### Assigned task
Beneath this task are records; print exactly the stretch of them from the line with "Ba8Sb4H2O; I4/mmm, tetragonal;" through the line with "2.476 μB | - |", both ends included.

#### Data for this task ####

Compound; Space group; System; Functional; Remark; Result; expt.
tetragonal lithium manganate; -; -; DFT (r2SCAN); -; "crystallographic density Dx 4.35 g/cm3; energy relative to competing phases 18 meV per atom; atomisation energy per atom 4.91 eV atom⁻¹; DOS at EF 0.43 per eV per atom"; LiMn2O4 (spinel, Fd-3m): density 4.28 g/cm³
B2 ScRu; Pm-3m, cubic; -; DFT (PBEsol); -; heat of formation -0.49 eV atom⁻¹; formation enthalpy -89 kJ/mol (give or take 0.023, by direct synthesis calorimetry)
hafnium osmium iridium phosphide Hf2OsIrP2; P-62m, hexagonal; NSP calculation; DFT (r2SCAN); -; heat of formation -1.04 eV atom⁻¹; -
actinium chromium oxide AcCrO3; Pm-3m, cubic; -; r²SCAN+U; -; "largest local moment 2.36 μ_B; saturation magnetic polarisation Js 0.00 T; energy of the lowest non-ferromagnetic order relative to the ferromagnetic state -113 meV per magnetic atom"; -
full-Heusler Fe2TiSi; -; -; DFT (r2SCAN); -; ε_misfit for the best simple lattice match to GaAs(111) without symmetry breaking 0.4 %; -
potassium copper cobalt sulfide KCuCoS2; I-4m2, tetragonal; -; DFT (r2SCAN); the magnetic order is undecided; magnetization M 0.00 μB/atom; -
lithium fluoride; P63/mmc, hexagonal; -; hybrid DFT (HSE06); -; calculated direct band gap 11.51 eV; LiF (Fm-3m): band gap 14.2 eV
lanthanum cobalt bromide La2Co15Br2; P-3, trigonal; -; DFT (PBE); -; calculated bandgap 0.00 eV; -
perovskite potassium cobalt trifluoride; -; -; DFT (r2SCAN); -; "crystallographic density Dx 3.87 g/cm3; energy relative to competing phases -47 meV per atom; atomisation energy per atom 4.26 eV atom⁻¹"; density 3.82 g/cm³ (perovskite)
sodium manganese gallium oxide NaMn2GaO4; I-42m, tetragonal; -; DFT (r2SCAN); -; atomic volume 13.0 Å3/atom; -
Sc2CBr; R3m; -; DFT (r2SCAN); -; atomic volume 17.1 Å3/atom; -
BaSr2SiO5; I4/mcm, tetragonal; -; DFT (r2SCAN); -; atomic volume 14.9 Å3/atom; -
manganese monochloride; Cmcm, orthorhombic; -; r²SCAN+U+rVV10; -; "minimum matching area on ZnO(0001) within 2% lattice mismatch 54 Å²; misfit strain for the best simple lattice match to ZnO(0001) 6.7 %"; -
lithium chloride; F-43m, cubic; partner: Li(001); DFT (r2SCAN); -; "r²SCAN adhesion energy per unit area on lithium (001) 0.17 J m-2; wetting ratio Wad/2γ with Li(001) (r²SCAN) 0.19; γ_int with Li(001) (r2SCAN) 0.56 J m-2"; -
yttrium manganese gallium silicide Y2Mn2GaSi; P4mm, tetragonal; -; DFT (PBE); -; magnetization M 0.00 μB/atom; -
barium chromium sulfide BaCrS2; P4/nmm, tetragonal; -; r²SCANh; -; heat of formation -1.74 eV atom⁻¹; -
Mn-Fe-Co compound Mn2Fe9Co9; P4/mmm, tetragonal; -; DFT (r2SCAN); -; ε_misfit for the best simple lattice match to MgAl2O4(001) without symmetry breaking 0.7 %; -
LaCoO(BO3); Pm, monoclinic; -; DFT (r2SCAN); -; heat of formation -2.56 eV atom⁻¹; -
Mn6Co4Al5; I4/mmm; -; DFT (r2SCAN); -; atomic volume 12.4 Å3/atom; -
manganese titanium chloride MnTi2Cl6; C2/c, monoclinic; -; r²SCAN+U; -; "crystallographic density Dx 2.76 g/cm3; energy relative to competing phases 63 meV per atom"; -
CrMoO3; R-3; -; hybrid DFT (HSE06); -; "largest local moment 2.40 μ_B; saturation magnetic polarisation Js 0.00 T"; -
trirutile LiFe2F6; P42nm, tetragonal; -; r²SCAN+U; -; atomic volume 11.2 Å3/atom; volume 11.34 Å³/atom (diffraction)
strontium manganese iron arsenide Sr2Mn3FeAs4; Cm, monoclinic; -; DFT (r2SCAN); -; calculated bandgap 0.62 eV; -
SrTcO3; Pm-3m; -; DFT (r2SCAN); -; magnetization M 0.00 μB/atom; -
Ba2InO3Br; P4/nmm, tetragonal; -; DFT (r2SCAN); -; heat of formation -2.49 eV atom⁻¹; -
Mn-Co-Be compound MnCo4Be; P4/nmm, tetragonal; -; DFT (r2SCAN); -; "largest local moment 2.80 μ_B; saturation magnetic polarisation Js 1.68 T; magnitude of the spin polarisation of the Fermi-level density of states 35 %; energy of the lowest non-ferromagnetic order relative to the ferromagnetic state 99 meV per magnetic atom"; -
scheelite SrWO4; I41/a; -; hybrid DFT (HSE06); -; calculated bandgap 6.07 eV; -
RaSrB2O5; P4/nbm; -; DFT (r2SCAN); -; misfit strain ε on Ge(001) (optimal simple match with symmetry preserved) 1.4 %; -
manganese chromium chloride MnCr2Cl6; P42/mmc, tetragonal; -; r²SCAN+U; -; heat of formation -1.27 eV atom⁻¹; -
Ba8Sb4H2O; I4/mmm, tetragonal; -; hybrid DFT (HSE06); -; calculated direct band gap 1.14 eV; -
Fe5Co4Rh; P4/mmm; -; DFT (r2SCAN); -; calculated bandgap 0.00 eV; -
BaYMgO2(BO3); P4bm, tetragonal; -; hybrid DFT (HSE06); -; calculated bandgap 5.60 eV; -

| crystal | symmetry | system | method | remark | result | experiment |
|---|---|---|---|---|---|---|
| NaBaVF6 | P312 | - | hybrid DFT (HSE06) | - | largest local magnetic moment (spin contribution) 1.869 μB | - |
| CaMn2As2 | P4/nmm | - | PBEsol+SOC | not the ground state | largest local magnetic moment (spin contribution) 3.684 μB; maximum absolute site-resolved orbital moment m_orb 0.031 μB | - |
| Y2CoCrO6 | R-3 | in the La2CoCrO6 lattice | hybrid DFT (HSE06) | - | largest local magnetic moment (spin contribution) 2.476 μB | - |
| weberite-type Gd3NbO7 | C2221 | +1.5% shear deformation between [010] and [100] | DFT-PBEsol | - | largest local magnetic moment (spin contribution) 6.778 μB; energy relative to the unstrained structure 0.642 meV per atom; shear stress 0.997 GPa | - |
| CrPt2In | P4/mmm | +2.4% (001) biaxial strain | WC | - | largest local magnetic moment (spin contribution) 3.806 μB | - |
| Sr2CaIrO6 | P21/c | - | DFT (r2SCAN) | not the ground state; doubtful: differences from other cells or methods may come from unequal k-meshes, smearings or other settings | largest local magnetic moment (spin contribution) 1.376 μB | ordered moment = 1.33 μB (powder, for Ir, neutron diffraction) |
| Ag3Mn3VSe8 | R-3m | - | hybrid DFT (HSE06) | - | largest local magnetic moment (spin contribution) 4.136 μB | - |
| Rb2MnBr4 | Fmmm | +2% axial strain in the [001] direction | B1WC | - | largest local magnetic moment (spin contribution) 4.481 μB | - |
| Th3P4-type U3Sb4 | - | +2.4% (111) biaxial strain | MS1 | - | largest local magnetic moment (spin contribution) 2.207 μB | unstrained U3Sb4 (Th3P4 type, I-43d): ordered moment = 2.36 μB (for U, U5-6 sites, net moment along [001]) |
| C12H12Br2Cl2CuN2 | P-1 | biaxially strained by +3% in the (001) plane, cell otherwise fixed | N12-SX | - | largest local magnetic moment (spin contribution) 0.599 μB | - |
| CuSiO3 (copper(II) metasilicate) | Pmma | -1.6% (001) biaxial strain | r2SCAN+rVV10 | not the ground state | largest local magnetic moment (spin contribution) 0.693 μB | - |
| Sr2RuBiO6 | Fm-3m | - | DFT-PBEsol | - | largest local magnetic moment (spin contribution) 1.984 μB | - |
| Mn2CuGaN | P4/mmm | - | hybrid DFT (HSE06) | not the ground state | largest local magnetic moment (spin contribution) 3.853 μB | - |
| cubic calcium manganese oxide | - | - | DFT (r2SCAN) | not the ground state | largest local magnetic moment (spin contribution) 2.506 μB; average DOS within approximately ±0.2 eV of the Fermi level 0.085 states/eV per atom; spin polarization near the Fermi level -51.92 % | CaMnO3 (perovskite, Pnma): ordered moment = 2.6 μB (for Mn, neutron diffraction) |
| Mg4MnSe4Te | I-4 | - | PBEsol+U | - | largest local magnetic moment (spin contribution) 4.549 μB | - |
| ilmenite nickel titanium trioxide | - | -2% axial strain in the [0001] direction | hybrid DFT (HSE06) | - | largest local magnetic moment (spin contribution) 1.716 μB; energy relative to the unstrained structure 3.138 meV per atom; uniaxial stress (tension positive) -4.776 GPa | unstrained NiTiO3 (R-3): ordered moment = 2.3 μB (for Ni, neutron diffraction) |
| CsCrTeO6 | P312 | at a pressure of 5 GPa | WC | - | largest local magnetic moment (spin contribution) 0.952 μB | - |
| MgMnF6 | Fm-3m | spin spiral with a rotation angle of 90° | hybrid DFT (HSE06) | - | largest local magnetic moment (spin contribution) 2.821 μB | - |
| NaLi2CrF6 | R-3 | - | DSH | - | largest local magnetic moment (spin contribution) 2.921 μB | - |
| Na5CoSeO2 | P4/mmm | - | MS-PBEl | - | largest local magnetic moment (spin contribution) 1.793 μB | - |
| Cd2FeHgTe4 | Pmm2 | - | optB88-vdW+U | - | largest local magnetic moment (spin contribution) 3.626 μB | - |
| LiMnIrO6 | P-31m | - | DFT (r2SCAN) | - | largest local magnetic moment (spin contribution) 2.660 μB; energy relative to the P312 ordering 85.61 meV per atom | - |
| CaInVF6 | P312 | +1% uniaxial strain along [0001] | DFT (r2SCAN) | - | largest local magnetic moment (spin contribution) 1.856 μB; energy relative to the unstrained structure -0.091 meV per atom; uniaxial stress (tension positive) 0.161 GPa | - |
| FeB (iron monoboride) | Cmcm | ↑↑ spin arrangement | PBEsol+SOC | - | largest local magnetic moment (spin contribution) 1.175 μB; maximum absolute site-resolved orbital moment m_orb 0.020 μB | FeB (Pnma): ordered moment = 1.1 μB (for Fe, 4 K, magnetisation) |
| Ba5Ni2VO10 | I4/mmm | - | DFT (r2SCAN) | - | largest local magnetic moment (spin contribution) 1.240 μB | - |
| BaMn2F6 | P-31m | magnetic ordering: UUD | hybrid DFT (HSE06) | - | largest local magnetic moment (spin contribution) 4.641 μB; energy relative to the ferromagnetically initialized state -0.070 meV per Mn atom | - |
| MgMn4Se2Te3 | I-4m2 | spins alternating (110) planes | DFT (r2SCAN) | - | largest local magnetic moment (spin contribution) 4.351 μB; E − EFM (FM-initialized reference) -102.8 meV per Mn atom | - |
| Sr2FeAsO6 | I4/m | ↑↓↑↓ spin stacking of (001) planes | DFT (r2SCAN) | - | largest local magnetic moment (spin contribution) 4.022 μB; 50th-percentile optical transition energy 6.672 eV | - |
| TiTe5 | Cmmm | - | PBEsol+SOC | - | largest local magnetic moment (spin contribution) 0.696 μB; maximum absolute site-resolved orbital moment m_orb 0.021 μB | - |
| KCdCrBr6 | P312 | +1% biaxial strain in the (0001) plane, other dimensions held | SCAN | - | largest local magnetic moment (spin contribution) 2.966 μB | - |
| C6H18Cr2N12 | R-3 | +0.8% axial strain in the [1-100] direction | DFT (r2SCAN) | - | largest local magnetic moment (spin contribution) 2.699 μB | - |
| Cs2MnF2I4 | I4/mmm | - | hybrid DFT (HSE06) | - | largest local magnetic moment (spin contribution) 3.515 μB | - |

####

### Task output
Ba8Sb4H2O; I4/mmm, tetragonal; -; hybrid DFT (HSE06); -; calculated direct band gap 1.14 eV; -
Fe5Co4Rh; P4/mmm; -; DFT (r2SCAN); -; calculated bandgap 0.00 eV; -
BaYMgO2(BO3); P4bm, tetragonal; -; hybrid DFT (HSE06); -; calculated bandgap 5.60 eV; -

| crystal | symmetry | system | method | remark | result | experiment |
|---|---|---|---|---|---|---|
| NaBaVF6 | P312 | - | hybrid DFT (HSE06) | - | largest local magnetic moment (spin contribution) 1.869 μB | - |
| CaMn2As2 | P4/nmm | - | PBEsol+SOC | not the ground state | largest local magnetic moment (spin contribution) 3.684 μB; maximum absolute site-resolved orbital moment m_orb 0.031 μB | - |
| Y2CoCrO6 | R-3 | in the La2CoCrO6 lattice | hybrid DFT (HSE06) | - | largest local magnetic moment (spin contribution) 2.476 μB | - |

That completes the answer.